Egeland had been scheduled to visit Darfur to assess relief operations. Instead, he went to southern Sudan for the second leg of his mission, to check on progress toward implementing a peace accord between the Sudanese government and the semiautonomous former rebel movement.

The 3-year-old conflict in Darfur set the Arab-dominated government and militias, known as Janjaweed, against ethnic African tribes. Sudan's government and rebels in Darfur have made little headway in peace talks in Abuja, Nigeria.

"I believe that there is now a total lack of unity of command. The government doesn't control the Janjaweed militias — perhaps not even their own soldiers. The guerrillas are not controlling their armed troops on the ground," Egeland said.

Government and rebel representatives at peace talks in Nigeria "are procrastinating, the people in the field are looting and pillaging even aid work," he said.

U.N. Secretary-General Kofi Annan expressed "regret" Tuesday at the government's decision to bar Egeland from visiting Darfur and will try to speak to Sudanese President Omar al-Bashir about it, U.N. spokesman Stephane Dujarric said at U.N. headquarters in New York.

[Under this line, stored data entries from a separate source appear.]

O25 0.00073 0.00205 0.00184
O26 0.00291 -0.00289 0.00376
O27 -0.00064 -0.00043 0.00275
O28 -0.00829 -0.00369 -0.00069
O29 -0.00095 -0.00152 0.00283
O30 0.00015 0.00101 0.00003
O31 -0.00126 0.00159 -0.00103
O32 0.00180 0.00527 0.00675
O33 -0.01186 -0.06271 -0.07886
O34 0.00051 0.00600 -0.00239
O35 -0.00003 0.00249 -0.00326
O36 -0.01080 0.00967 0.00886
O37 -0.00342 0.00742 0.00010
O38 -0.00064 0.00203 0.00181
Zn1 0.00169 -0.00068 0.00101
Zn2 -0.00078 -0.00299 -0.00197
Sb1 0.00291 -0.00136 -0.01233
Sb2 -0.00302 0.00652 -0.00157
Sb3 0.00236 0.00838 0.00406
Sb4 -0.00092 -0.00651 0.00399
Sb5 0.00031 -0.00044 0.00661
Sb6 -0.00666 0.00352 0.00523
Sb7 -0.00221 0.00003 -0.00143
Sb8 0.03476 0.27444 -0.00554
Sb9 -0.00288 -0.00033 0.00265
Sb10 -0.00029 -0.00025 0.00338
Sb11 -0.00026 0.00081 -0.00038
Sb12 0.00646 -0.01289 0.00787
Sb13 0.00205 0.00730 -0.00082
Sb14 0.00225 0.00164 -0.00426
Sb15 -0.01802 -0.01762 -0.01571
Sb16 0.00207 -0.00500 0.00494
Sb17 -0.01103 -0.00714 -0.00115
Sb18 0.00875 -0.06083 0.00003
Sb19 0.00166 0.00013 -0.00395
Sb20 0.01137 -0.00217 0.00158
Sb21 0.00033 0.00124 -0.00340
Sb22 -0.00088 -0.00690 -0.00150
Sb23 0.01948 -0.01280 -0.01667
Sb24 0.00313 -0.00104 0.00144

Sb8 moved by 0.00378 0.00517 0.01356; energy -184165.931569
O1 0.00152 0.00089 -0.00026
O2 0.00052 0.00171 -0.00404
O3 -0.00078 0.00177 -0.00290
O4 0.00141 -0.00114 -0.00631
O5 0.00386 -0.00169 -0.00229
O6 0.00027 0.00048 0.00246
O7 0.00509 -0.00484 -0.01608
O8 0.07844 0.01128 0.03655
O9 -0.00387 -0.00032 -0.00506
O10 0.00174 0.00113 0.00435
O11 0.00232 -0.00343 0.00330
O12 0.00889 0.00604 -0.00107
O13 -0.00635 -0.00039 -0.00714
O14 0.00034 -0.00331 -0.00578
O15 0.00047 -0.00020 -0.00245
O16 -0.00029 -0.00404 0.00215
O17 -0.00084 0.00020 -0.00173
O18 -0.00300 0.00181 -0.00327
O19 -0.00228 0.00044 0.00301
O20 0.00012 -0.00169 0.00341
O21 -0.00478 -0.00469 -0.00531
O22 -0.00347 -0.01143 0.00044
O23 0.00703 -0.04263 0.06544
O24 -0.00588 0.00125 0.00221
O25 0.00006 0.00279 -0.00207
O26 -0.00631 0.00381 -0.00218
O27 -0.00053 -0.00180 -0.00421
O28 0.01125 0.00367 0.00832
O29 -0.00123 -0.00165 -0.00344
O30 0.00126 -0.00071 -0.00128
O31 0.00286 -0.00027 0.00443
O32 -0.00309 -0.00771 -0.00765
O33 0.01855 0.08190 0.14554
O34 0.00093 -0.00322 0.00219
O35 -0.00022 0.00033 -0.00045
O36 0.00242 -0.00525 0.00595
O37 0.00419 -0.00979 0.00494
O38 0.00143 -0.00309 -0.00249
Zn1 0.00221 -0.00055 0.00169
Zn2 0.00014 0.00286 0.00423
Sb1 -0.01065 0.02006 0.00751
Sb2 0.00129 -0.00444 -0.00683
Sb3 -0.00078 -0.00997 0.01857
Sb4 -0.00461 -0.00314 -0.00149
Sb5 0.00135 -0.00173 0.00372
Sb6 -0.01011 0.00078 -0.00582
Sb7 -0.00234 -0.00117 0.00228
Sb8 -0.10642 -0.07968 -0.27544
Sb9 -0.00093 -0.00150 0.00270
Sb10 0.01092 0.00155 0.01269
Sb11 -0.00096 0.00095 0.00540
Sb12 -0.00088 0.00413 -0.00797
Sb13 0.01224 -0.00685 0.00673
Sb14 0.00110 0.00084 0.00447
Sb15 0.02305 0.02046 0.01080
Sb16 0.00174 0.00397 -0.00096
Sb17 0.00465 0.00477 0.00404
Sb18 -0.00039 0.01451 -0.01598
Sb19 0.00144 -0.00052 0.00514
Sb20 -0.00211 0.00198 -0.00754
Sb21 0.00208 0.00094 0.00699
Sb22 -0.00405 0.00369 -0.00017
Sb23 -0.02824 0.02110 0.02605
Sb24 -0.00180 0.00072 -0.00810

Sb8 moved by -0.00378 -0.00517 -0.01356; energy -184165.931468
O1 -0.00047 0.00019 0.00307
O2 -0.00129 -0.00142 -0.00022
O3 0.00036 -0.00005 0.00280
O4 0.00232 -0.00061 0.00136
O5 -0.00795 0.00099 0.00102
O6 -0.00043 -0.00158 -0.00044
O7 -0.00461 0.00528 0.01448
O8 -0.08292 -0.01097 -0.03608
O9 0.00242 0.00137 0.00019
O10 -0.00326 -0.00151 -0.00282
O11 -0.00185 0.00060 -0.00377
O12 -0.00995 -0.00594 -0.00050
O13 0.00434 0.00036 0.00171
O14 0.00138 0.00127 0.00605
O15 -0.00080 -0.00135 0.00306
O16 -0.00122 0.00506 -0.00295
O17 0.00359 0.00020 0.00613
O18 0.00162 -0.00383 0.00026
O19 0.00122 -0.00172 -0.00294
O20 -0.00174 0.00158 -0.00227
O21 0.00445 0.00494 0.00666
O22 0.00535 0.01021 -0.00085
O23 -0.00734 0.04428 -0.06663
O24 0.00295 -0.00069 -0.00107
O25 0.00140 0.00187 0.00296
O26 0.00433 -0.00229 0.00393
O27 -0.00059 0.00150 0.00475
O28 -0.01042 -0.00280 -0.00742
O29 -0.00017 -0.00045 0.00477
O30 0.00170 -0.00015 0.00253
O31 0.00108 0.00091 -0.00002
O32 0.00288 0.00643 0.00983
O33 -0.01852 -0.09117 -0.15796
O34 0.00204 0.00118 -0.00308
O35 -0.00028 0.00081 -0.00013
O36 -0.00399 0.00616 -0.00679
O37 -0.00427 0.00907 -0.00284
O38 -0.00141 0.00167 0.00485
Zn1 0.00041 -0.00007 -0.00074
Zn2 -0.00045 -0.00153 -0.00520
Sb1 0.00664 -0.01669 -0.00166
Sb2 -0.00030 0.00264 0.00237
Sb3 0.00340 0.01178 -0.01595
Sb4 0.00569 0.00416 0.00379
Sb5 0.00263 0.00255 -0.00512
Sb6 0.01333 0.00060 0.00591
Sb7 -0.00223 0.00172 -0.00606
Sb8 0.11052 0.08729 0.29020
Sb9 -0.00150 0.00252 -0.00075
Sb10 -0.01141 -0.00441 -0.00517
Sb11 -0.00028 0.00050 -0.00475
Sb12 0.00251 -0.00144 0.00918
Sb13 -0.01273 0.00307 -0.00798
Sb14 0.00184 -0.00011 -0.00525
Sb15 -0.02238 -0.02011 -0.01589
Sb16 -0.00215 -0.00267 -0.00016
Sb17 -0.00921 -0.00565 -0.00023
Sb18 0.00278 -0.01426 0.01354
Sb19 0.00030 -0.00155 -0.00678
Sb20 0.00374 -0.00060 0.00393
Sb21 0.00033 -0.00126 -0.00645
Sb22 -0.00115 -0.00518 -0.00306
Sb23 0.02780 -0.02053 -0.02565
Sb24 0.00190 -0.00017 0.00630

Sb9 moved by 0.01500 0.00000 0.00001; energy -184165.932577
O1 0.04419 0.01541 0.01098
O2 -0.02667 0.00350 -0.00737
O3 0.01061 -0.01589 0.02155
O4 -0.00016 -0.00813 -0.00320
O5 -0.00141 0.00096 -0.00122
O6 0.00096 -0.00070 0.00160
O7 -0.00202 0.00229 -0.00155
O8 -0.00515 -0.00094 0.00214
O9 0.00309 0.00168 -0.00139
O10 0.00206 -0.00083 0.00285
O11 0.00109 -0.00917 0.00955
O12 -0.00857 -0.01126 -0.00381
O13 -0.00872 0.00924 -0.00300
O14 0.00171 -0.00083 -0.00026
O15 0.05035 0.00400 0.03211
O16 -0.00213 -0.00312 -0.00846
O17 -0.00662 0.00406 0.00078
O18 0.02481 0.00686 0.00043
O19 0.00221 0.00046 -0.00386
O20 -0.00180 0.00010 0.00111
O21 -0.00096 0.00051 0.00124
O22 -0.00215 -0.00147 -0.00072
O23 -0.00128 -0.00009 0.00183
O24 -0.00161 0.00065 -0.00054
O25 0.00042 0.01313 -0.00515
O26 -0.00223 0.00135 0.00100
O27 -0.00451 0.00038 0.00093
O28 0.00202 0.00045 0.00102
O29 0.00110 -0.00193 0.00041
O30 0.00140 -0.00033 -0.00098
O31 0.00222 0.00062 0.00340
O32 -0.00066 0.00005 0.00307
O33 -0.00087 0.00030 0.00074
O34 0.00219 -0.00153 -0.00350
O35 0.00090 0.00738 0.00531
O36 -0.00206 0.00123 0.00067
O37 0.00117 -0.00111 0.00052
O38 0.00211 -0.00083 0.00010
Zn1 0.03492 0.01312 0.01205
Zn2 -0.00289 -0.00401 -0.00158
Sb1 0.00216 -0.00186 0.00137
Sb2 -0.00176 -0.00003 -0.00226
Sb3 0.01632 0.00148 0.00479
Sb4 0.03586 0.00634 -0.03003
Sb5 -0.02357 0.00027 -0.05201
Sb6 0.00190 0.01057 -0.00418
Sb7 0.03530 -0.01455 0.03728
Sb8 0.00483 0.00039 -0.00032
Sb9 -0.17019 -0.01606 -0.02990
Sb10 -0.00582 -0.01396 0.00409
Sb11 -0.00438 0.00740 0.00324
Sb12 0.00341 -0.00090 0.01011
Sb13 0.00197 -0.00150 -0.00074
Sb14 -0.00746 -0.00642 0.00017
Sb15 0.00207 -0.00035 -0.00477
Sb16 0.00276 -0.00028 -0.00085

"The pressing and urgent humanitarian requirements of Darfur are a priority for the United Nations and coordination efforts to sustain this large program were at the center of Mr. Egeland's visit," Dujarric said.

The U.N. Security Council was briefed on Egeland's problems with Sudan Tuesday, Dujarric said.

Egeland said Sudanese authorities told him that visiting Khartoum and Darfur, in the Muslim part of the country, would be too sensitive because his nation, Norway, was among those that published offensive cartoons of Islam's Prophet Muhammad.

He called the excuse "utterly ridiculous."

Egeland said that in addition to denying him permission to visit Darfur, the Sudanese government has also ordered the Norwegian Refugee Council to leave the country by Wednesday. He said Khartoum did not explain the order to expel the aid agency, which is responsible for operating one of the largest humanitarian operations in Darfur.

Sudanese government officials were not immediately available for comment.

"As we speak, we have already lost contact with 300,000 people — 300,000 of the 3 million people who need our assistance we cannot reach because of insecurity or because of other obstacles to our work," Egeland said.

The international community must also pay more attention to Darfur, for which there has been "waning interest," he added.

The international community has to put pressure not only on the government of Sudan, but also on the rebel groups who "have behaved in a totally irresponsible manner."

Egeland also said the African Union peacekeeping force in Darfur was ill-equipped to protect civilians from atrocities committed by both sides of the conflict. He called for a stronger force, echoing calls for a U.N.-led force to take over the peacekeeping mission.

"World leaders thought it was going well in Darfur. It was not, and we did not keep pressure on the government nor on the guerillas," he said.